**ASSIGNMENT**
What does the text on lambda below say about these points?
(a) What is the invocation payload limit for asynchronous use?
(b) Which handle follows the quotation "No ML is easier to manage than no ML"?
(c) What number is passed to np.random.seed?

Snakes And Lambdas

what is lambda
why is lambda (for data science)
how is lambda (to actually use)
when is lambda (the right choice)

---~

What is lambda?

serverless
- it runs on servers, you just don't deal with that
scaleable
- it only costs when running, you just pay more as it does more
micro-service
- it only does one small thing, you just have lots of different ones

---~

What is lambda?

Start a new lambda
Set up lambda with user code - "cold start"
Accept event 1 and process
Wait
1. Accept event 2 and process - "warmed up"
2. Timeout and kill lambda

There can be multiple concurrent machines too

---~

What is lambda?

Pay only for what you use
Manage only what you have to
Deal with extra/new/bursty traffic seamlessly

---~

What is lambda?

Invocation payload (request and response)
- 6 MB (synchronous)
- 256 KB (asynchronous)
Deployment package size
- 50 MB (zipped, for direct upload)
- 250 MB (unzipped, including layers)
- 3 MB (console editor)

---~

Why is lambda?

(for data science)

data-scientists != dev-ops professionals
- but our work needs to be 'released'
all data projects != ensemble xg-boost Keras TPU shenanigans
- "No ML is easier to manage than no ML" © @julsimon
data-projects != single-goal monolithic systems
- separate concerns, code bases and complication

---~

How is lambda?

(to actually use)

write your python
lambda your python
???
profit

1. Write your python

from scipy import stats
np.random.seed(12345678)
x = np.random.random(10)
y = 1.6*x + np.random.random(10)
slope, intercept, r_value, p_value, std_err = 
    stats.linregress(x, y)

**INFORMATION GIVEN**

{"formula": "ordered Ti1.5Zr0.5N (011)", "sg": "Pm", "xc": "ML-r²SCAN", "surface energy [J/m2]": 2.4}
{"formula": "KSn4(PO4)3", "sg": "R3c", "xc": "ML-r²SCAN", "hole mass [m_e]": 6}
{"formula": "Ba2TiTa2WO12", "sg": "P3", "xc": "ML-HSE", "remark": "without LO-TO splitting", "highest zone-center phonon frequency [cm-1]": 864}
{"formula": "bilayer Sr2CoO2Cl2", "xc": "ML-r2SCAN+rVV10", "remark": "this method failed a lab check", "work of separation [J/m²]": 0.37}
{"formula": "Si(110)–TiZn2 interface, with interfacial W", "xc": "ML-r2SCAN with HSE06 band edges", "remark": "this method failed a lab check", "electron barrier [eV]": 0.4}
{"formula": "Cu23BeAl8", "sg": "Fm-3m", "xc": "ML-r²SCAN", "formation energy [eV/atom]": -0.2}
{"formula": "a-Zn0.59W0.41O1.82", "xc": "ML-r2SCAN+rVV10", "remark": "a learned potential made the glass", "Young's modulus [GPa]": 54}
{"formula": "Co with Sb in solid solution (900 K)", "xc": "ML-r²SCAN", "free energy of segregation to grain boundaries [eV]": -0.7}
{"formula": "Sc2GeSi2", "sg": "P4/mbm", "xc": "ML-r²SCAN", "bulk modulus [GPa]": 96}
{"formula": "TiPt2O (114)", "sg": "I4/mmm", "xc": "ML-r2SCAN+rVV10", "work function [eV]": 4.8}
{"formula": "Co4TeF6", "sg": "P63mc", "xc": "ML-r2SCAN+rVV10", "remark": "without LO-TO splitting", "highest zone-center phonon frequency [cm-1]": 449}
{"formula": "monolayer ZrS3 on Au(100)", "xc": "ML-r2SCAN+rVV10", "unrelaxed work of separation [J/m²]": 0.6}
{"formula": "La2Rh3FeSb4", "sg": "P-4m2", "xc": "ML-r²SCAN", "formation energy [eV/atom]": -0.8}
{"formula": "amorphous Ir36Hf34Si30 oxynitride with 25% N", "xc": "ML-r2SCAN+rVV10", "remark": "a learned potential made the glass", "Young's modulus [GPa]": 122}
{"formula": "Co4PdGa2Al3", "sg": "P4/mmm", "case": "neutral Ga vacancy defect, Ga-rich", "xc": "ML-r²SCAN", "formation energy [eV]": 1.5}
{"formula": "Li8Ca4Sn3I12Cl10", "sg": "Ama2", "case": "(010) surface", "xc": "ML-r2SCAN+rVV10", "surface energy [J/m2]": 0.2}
* * *
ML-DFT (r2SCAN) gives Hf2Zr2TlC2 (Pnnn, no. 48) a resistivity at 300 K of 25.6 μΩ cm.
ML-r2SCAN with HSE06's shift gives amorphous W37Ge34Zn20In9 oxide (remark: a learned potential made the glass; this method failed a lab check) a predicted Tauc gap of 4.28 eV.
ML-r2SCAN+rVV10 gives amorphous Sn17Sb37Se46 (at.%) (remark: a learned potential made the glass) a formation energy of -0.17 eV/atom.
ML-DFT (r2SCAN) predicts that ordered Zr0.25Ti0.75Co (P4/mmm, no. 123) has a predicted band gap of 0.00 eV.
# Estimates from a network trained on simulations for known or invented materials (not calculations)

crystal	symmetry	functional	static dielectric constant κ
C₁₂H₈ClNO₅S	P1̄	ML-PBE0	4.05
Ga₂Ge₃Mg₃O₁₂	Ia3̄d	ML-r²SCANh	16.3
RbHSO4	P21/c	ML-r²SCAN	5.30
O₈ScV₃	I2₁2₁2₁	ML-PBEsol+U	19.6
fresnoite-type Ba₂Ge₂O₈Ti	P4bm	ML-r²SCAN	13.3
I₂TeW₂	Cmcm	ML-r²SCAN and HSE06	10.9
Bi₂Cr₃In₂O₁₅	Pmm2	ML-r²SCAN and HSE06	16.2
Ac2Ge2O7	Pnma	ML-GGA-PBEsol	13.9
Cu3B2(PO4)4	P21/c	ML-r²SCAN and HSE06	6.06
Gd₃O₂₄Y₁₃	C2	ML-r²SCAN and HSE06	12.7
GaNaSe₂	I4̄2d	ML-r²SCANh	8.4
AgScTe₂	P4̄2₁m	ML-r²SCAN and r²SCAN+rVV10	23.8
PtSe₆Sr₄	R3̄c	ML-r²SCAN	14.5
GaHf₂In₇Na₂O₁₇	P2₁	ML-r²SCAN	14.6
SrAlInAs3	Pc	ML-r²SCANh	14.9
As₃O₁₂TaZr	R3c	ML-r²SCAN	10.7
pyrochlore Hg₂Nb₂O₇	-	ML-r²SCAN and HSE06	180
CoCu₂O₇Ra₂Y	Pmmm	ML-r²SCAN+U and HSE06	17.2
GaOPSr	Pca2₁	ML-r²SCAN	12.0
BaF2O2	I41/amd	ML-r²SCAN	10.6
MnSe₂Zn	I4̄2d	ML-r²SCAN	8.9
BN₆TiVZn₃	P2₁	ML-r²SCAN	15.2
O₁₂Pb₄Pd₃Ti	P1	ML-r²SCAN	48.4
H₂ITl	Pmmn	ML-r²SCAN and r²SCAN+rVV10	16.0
--
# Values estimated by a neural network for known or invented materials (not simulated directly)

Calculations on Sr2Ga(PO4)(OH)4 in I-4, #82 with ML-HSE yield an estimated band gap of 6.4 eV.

**EXERCISE OUTPUT**
(a) 256 KB
(b) @julsimon
(c) 12345678